We have all come to realize that learning involves taking risks, that we must accept the uncertainties involved in constantly questioning and challenging dominant paradigms of order and success. If Wellesley as an institution aims to empower women to create change, then Wellesley's challenge, at the onset of a new millennium in a changing world, is to overcome its fear of change -- from administrative decisions to academic initiatives to student life. If Wellesley neglects to meet this challenge, the message to the world will be the exact opposite of what I believe this institution intends. To believe in women necessitates believing in the power of women to envision and actualize transformation. In concordance with Wellesley's motto, what better place to teach and promote models of organizing for social change than within these walls?

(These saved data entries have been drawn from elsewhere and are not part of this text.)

W 14.262 2.737 9.528
W 7.926 8.236 9.549
W 3.163 10.978 9.546
W 6.33 10.969 9.525
W 9.502 10.981 9.528
W 1.579 13.721 9.546
W 4.735 13.714 9.493
W 3.156 16.468 9.525
W 6.353 0.001 9.596
W 9.512 -0.001 9.562
W 4.764 2.75 9.616
W 7.93 2.747 9.577
W 17.395 2.787 9.589
W -3.168 5.494 9.565
W 0.007 5.501 9.597
W 3.178 5.501 9.596
W 6.344 5.494 9.577
W 9.513 5.492 9.558
W 12.682 5.491 9.552
W -1.588 8.238 9.573
W 1.585 8.24 9.575
W 4.756 8.237 9.562
W 11.097 8.236 9.552
W 14.264 8.234 9.561
W -6.336 10.98 9.565
W -3.17 10.977 9.573
W -0.003 10.979 9.566
W -4.742 13.726 9.597
W -1.581 13.724 9.575
W 11.11 13.67 9.589
W 1.586 2.812 9.66
W -6.282 16.438 9.659
Ni 0.48 0.279 9.805
S 8.073 15.641 10.834
S 6.349 12.838 11.044
S 4.783 15.55 11.044
S 9.527 1.83 11.126
S 12.686 1.82 11.098
S 15.839 1.776 11.069
S 7.939 4.583 11.133
S 11.101 4.573 11.115
S 14.26 4.558 11.109
S -3.179 7.321 11.129
S -0.003 7.341 11.145
S 3.18 7.344 11.142
S 6.349 7.334 11.126
S 9.512 7.326 11.115
S 12.676 7.317 11.118
S -4.759 10.057 11.129
S -1.584 10.066 11.135
S 1.589 10.076 11.127
S 4.758 10.08 11.11
S 7.92 10.075 11.098
S 11.079 10.069 11.109
S -3.154 12.798 11.145
S 0.012 12.809 11.127
S 3.18 12.817 11.095
S 9.458 12.827 11.07
S -1.56 15.552 11.142
S 1.599 15.552 11.11
S 3.193 1.843 11.201
S 6.366 1.834 11.16
S 0.01 1.918 11.213
S -1.599 4.598 11.158
S 1.598 4.642 11.191
S 4.772 4.595 11.16
S -6.327 12.787 11.158
S -7.845 15.521 11.211
S -4.692 15.534 11.191

A slab (NiS72W35, net moment 2 μB), relaxed in r2SCAN+rVV10:
108
Lattice="19.0199 0 0 -9.5099 16.4717 0 0 0 19" pbc="T T F"
S 12.657 1.833 7.837
S 15.829 1.842 7.794
S 0.002 1.908 7.789
S -1.595 4.635 7.806
S 1.601 4.608 7.83
S 14.25 4.593 7.837
S 3.152 12.798 7.85
S 6.319 12.781 7.83
S 4.698 15.534 7.806
S 7.857 15.516 7.788
S 3.182 1.773 7.93
S 6.333 1.822 7.899
S 9.494 1.831 7.87
S 4.76 4.561 7.886
S 7.92 4.573 7.882
S 11.082 4.582 7.864
S -3.179 7.342 7.855
S 0.002 7.341 7.85
S 3.179 7.324 7.866
S 6.344 7.318 7.879
S 9.509 7.326 7.882
S 12.671 7.333 7.871
S -4.76 10.079 7.887
S -1.591 10.076 7.869
S 1.582 10.067 7.861
S 4.756 10.056 7.866
S 7.939 10.068 7.885
S 11.098 10.075 7.899
S -6.348 12.838 7.95
S -3.182 12.817 7.902
S -0.013 12.81 7.869
S 9.565 12.829 7.929
S -4.784 15.55 7.95
S -1.599 15.553 7.886
S 1.562 15.553 7.854
S -8.063 15.635 8.14
Ni 18.568 0.26 9.184
W -1.584 2.802 9.337
W 6.291 16.441 9.336
W 9.509 0 9.434
W 12.67 0 9.4
W 7.925 2.745 9.448
W 11.091 2.746 9.42
W 14.259 2.748 9.38
W 1.618 2.804 9.403
W -3.176 5.498 9.4
W -0.004 5.501 9.398
W 3.169 5.497 9.43
W 6.339 5.491 9.445
W 9.507 5.491 9.439
W 12.677 5.492 9.42
W -4.756 8.236 9.434
W -1.586 8.24 9.421
W 1.587 8.239 9.423
W 4.755 8.235 9.435
W 7.923 8.236 9.445
W 11.095 8.235 9.448
W -3.164 10.977 9.45
W 0.002 10.979 9.43
W 3.168 10.977 9.423
W 6.333 10.978 9.43
W -1.579 13.722 9.45
W 1.581 13.724 9.42
W 4.743 13.723 9.397
W 7.891 13.668 9.402
W 4.756 2.742 9.467
W -6.331 10.972 9.471
W 9.513 10.981 9.466
W -4.74 13.717 9.503
W -3.158 16.468 9.47
W -7.892 13.715 9.577
W -6.314 16.448 9.579
S 0.006 1.727 10.789
S 8.016 15.602 10.789
S 15.872 1.816 10.901
S 6.351 1.835 11.025
S 9.522 1.831 10.997
S 12.694 1.83 10.962
S 3.153 1.858 11.04
S -1.585 4.569 10.953
S 1.564 4.596 10.987
S 4.749 4.588 11.01
S 7.927 4.578 11.007
S 11.101 4.571 10.989
S 14.271 4.562 10.963
S -3.165 7.31 10.982
S -0.002 7.318 10.976
S 3.165 7.325 10.994
S 6.336 7.323 11.005
S 9.508 7.317 11.007
S 12.685 7.309 10.997
S -4.739 10.046 11.015
S -1.573 10.055 10.998
S 1.588 10.064 10.99
S 4.749 10.068 10.994
S 7.91 10.064 11.009
S 11.095 10.053 11.025
S -3.137 12.791 11.031
S 0.015 12.806 10.997
S 3.171 12.814 10.976
S 6.312 12.819 10.986
S 9.476 12.812 11.039
S -1.56 15.552 11.015
S 1.596 15.557 10.981
S 4.761 15.559 10.952
S -6.293 12.761 11.078
S -4.686 15.54 11.077
S -7.766 15.465 11.212

A slab (NiS72W35, net moment 4 μB), relaxed in r2SCAN+rVV10:
108
Lattice="19.0199 0 0 -9.5099 16.4717 0 0 0 19" pbc="T T F"
S 3.174 1.837 7.941
S 6.345 1.832 7.937
S 9.517 1.829 7.937
S 12.696 1.825 7.938
S -1.578 4.604 7.934
S 1.596 4.616 7.927
S 4.762 4.582 7.936
S 7.932 4.573 7.937
S 11.104 4.57 7.938
S 14.276 4.563 7.938
S -3.171 7.327 7.937
S 0 7.339 7.934
S 3.173 7.332 7.934
S 6.344 7.318 7.937
S 9.515 7.315 7.937
S 12.684 7.314 7.937
S -4.759 10.068 7.937
S -1.59 10.072 7.935
S 1.578 10.069 7.935
S 4.747 10.058 7.934
S 7.923 10.056 7.936
S 11.095 10.06 7.937
S -6.341 12.813 7.934
S -3.174 12.813 7.937
S -0.008 12.812 7.935
S 3.154 12.802 7.934
S 6.31 12.781 7.927
S 9.506 12.804 7.941
S 4.733 15.535 7.935
S -4.757 15.556 7.934
S -1.589 15.558 7.937
S 1.579 15.554 7.937
S 15.894 1.804 7.954
S 0.025 1.873 7.964
S 7.899 15.513 7.962
S -7.965 15.579 7.981
W 3.187 0.008 9.5
W 6.338 0.001 9.5
W 9.508 0 9.5
Ni 18.912 0.062 9.501
W 7.933 2.744 9.5
W 11.106 2.739 9.5
W 14.288 2.732 9.5
W -1.541 2.788 9.5
W 1.614 2.806 9.5
W 4.762 2.753 9.5
W -3.169 5.496 9.5
W 0.007 5.516 9.5
W 3.179 5.509 9.5
W 6.347 5.491 9.5
W 9.517 5.486 9.5
W 12.691 5.483 9.5
W -4.756 8.237 9.5
W -1.586 8.245 9.5
W 1.585 8.244 9.5
W 4.756 8.235 9.5
W 7.928 8.23 9.5
W 11.099 8.229 9.5
W -3.174 10.983 9.5
W -0.006 10.984 9.5
W 3.163 10.976 9.5
W 6.329 10.963 9.5
W 9.507 10.971 9.5
W 12.678 10.982 9.5
W -4.76 13.729 9.5
W -1.59 13.728 9.5
W 1.576 13.722 9.5
W 4.736 13.707 9.5
W 7.887 13.67 9.5
W 11.096 13.707 9.5
W 6.324 16.412 9.5
W 3.165 16.467 9.5
S 15.894 1.804 11.046
S 0.025 1.875 11.039
S 7.9 15.513 11.037
S -7.965 15.579 11.02
S 3.174 1.837 11.059
S 6.345 1.832 11.062
S 9.517 1.829 11.063
S 12.696 1.825 11.062
S -1.578 4.605 11.066
S 1.596 4.617 11.073
S 4.762 4.582 11.064
S 7.932 4.573 11.062
S 11.104 4.57 11.062
S 14.276 4.564 11.062
S -3.171 7.327 11.062
S 0 7.339 11.065
S 3.173 7.332 11.065
S 6.344 7.318 11.063
S 9.515 7.315 11.062
S 12.684 7.314 11.063
S -4.759 10.067 11.063
S -1.59 10.072 11.064
S 1.578 10.069 11.064
S 4.747 10.058 11.065
S 7.923 10.056 11.064
S 11.095 10.06 11.062
S -6.341 12.813 11.066
S -3.174 12.813 11.062
S -0.008 12.812 11.064
S 3.154 12.802 11.065
S 6.31 12.781 11.073
S 9.506 12.804 11.059
S 4.733 15.535 11.066
S -4.757 15.556 11.066
S -1.588 15.558 11.063
S 1.579 15.554 11.063

A slab (NiS72W35, net moment 2 μB), relaxed in r2SCAN+rVV10:
108
Lattice="19.0199 0 0 -9.5099 16.4717 0 0 0 19" pbc="T T F"
S 3.169 1.837 7.939
S 6.343 1.83 7.937
S 9.515 1.829 7.937
S 12.695 1.827 7.938
S -1.582 4.615 7.932
S 1.594 4.616 7.93
S 4.76 4.58 7.936
S 7.93 4.572 7.937
S 11.102 4.569 7.938
S 14.275 4.566 7.938
S -3.171 7.331 7.937
S 0 7.342 7.934
S 3.172 7.332 7.935
S 6.342 7.317 7.936
S 9.514 7.313 7.937
S 12.684 7.314 7.937
S -4.757 10.067 7.937
S -1.589 10.074 7.935
S 1.58 10.071 7.936
S 4.748 10.059 7.935
S 7.923 10.054 7.937
S 11.098 10.056 7.936
S -6.335 12.807 7.929
S -3.173 12.814 7.937
S -0.007 12.814 7.936
S 3.156 12.804 7.935
S 6.312 12.784 7.926
S 9.505 12.799 7.942
S 4.734 15.538 7.933
S -4.762 15.556 7.934
S -1.59 15.558 7.937
S 1.579 15.555 7.937
S 15.893 1.806 7.956
S 0.013 1.894 7.951
S 7.901 15.518 7.962
S -7.99 15.579 7.997
W 3.177 0.007 9.499
W 6.335 0 9.5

Years ago when we first came to Wellesley, some of us held reservations about Wellesley being a women's college, others of us came precisely for this reason, and still others were presumably indifferent. Many years later, we sit here today as women sharing a nearly unique experience. In a world where women still face wide-spread discrimination, where domestic violence is the norm, where wage discrepancies still stand, and where rape is what women ask for, the importance of institutions devoted to the education and empowerment of women is unmatched. Wellesley provides a crucial space for women to gather and engage in a process of educational growth. The challenge to our Wellesley sisters who continue here in the years to come is to cherish this opportunity, coalesce, and maximize the power of your collective potential.

In our Wellesley microcosm of the world, we have observed and participated in a collective bouncing between chaos and community, and a personal balancing act of simultaneously finding ourselves and losing ourselves, of coming to know and respect ourselves and others. It is with the knowledge and understanding gained from our personal and collective conflicts and accomplishments that we inch nearer to the moment of moving further ahead.

Wellesley is a place of great privileges, and for many, enormous sacrifices. Without the support and sacrifices of our families, our guardians, our friends and even ourselves, none of us would have made it this far. We share a unique educational experience that comes hand in hand with great responsibility -- to work to destroy the causes that make such opportunities so incredibly rare for the majority of the world's women. To each determine for ourselves how to exercise our experience and responsibility. To become women who will not only make a difference in a world where, as Susan Kiguli writes:

"The gun is the spokesman
Prison is the courtroom
Detention is the password
Genocide is no crime"

but to become women who will make a different world.

We have reached a turning point. This particular forever is almost behind us, the next one is right around the bend. Together we made it this far, and together (even if physically apart), we will progress to the next.

We have made a journey. Yes, somehow we have all made it to the big Wellesley tent -- a tent that would not be standing, in a campus that would not be so stunning, with receptions and events that could not occur without the depth of commitment and hard work of Wellesley's incredible staff. The class of '99 thanks you deeply.

And at this juncture, we sit back; breathe in the excitement of this soon-to-be-culminated experience; take a last look around at this group of us, this body of women about to leap into the world, intent on making an impact ... and prepare to move on. At once aching for change and fearing transition, ready to flee and craving some of the comforts we have come to know.

For our families, our friends, our struggles, our achievements, our laughter, our commitments, our mentors, our memories, our growth, our strength ... for 1999.

We have made a journey. It's time we break free.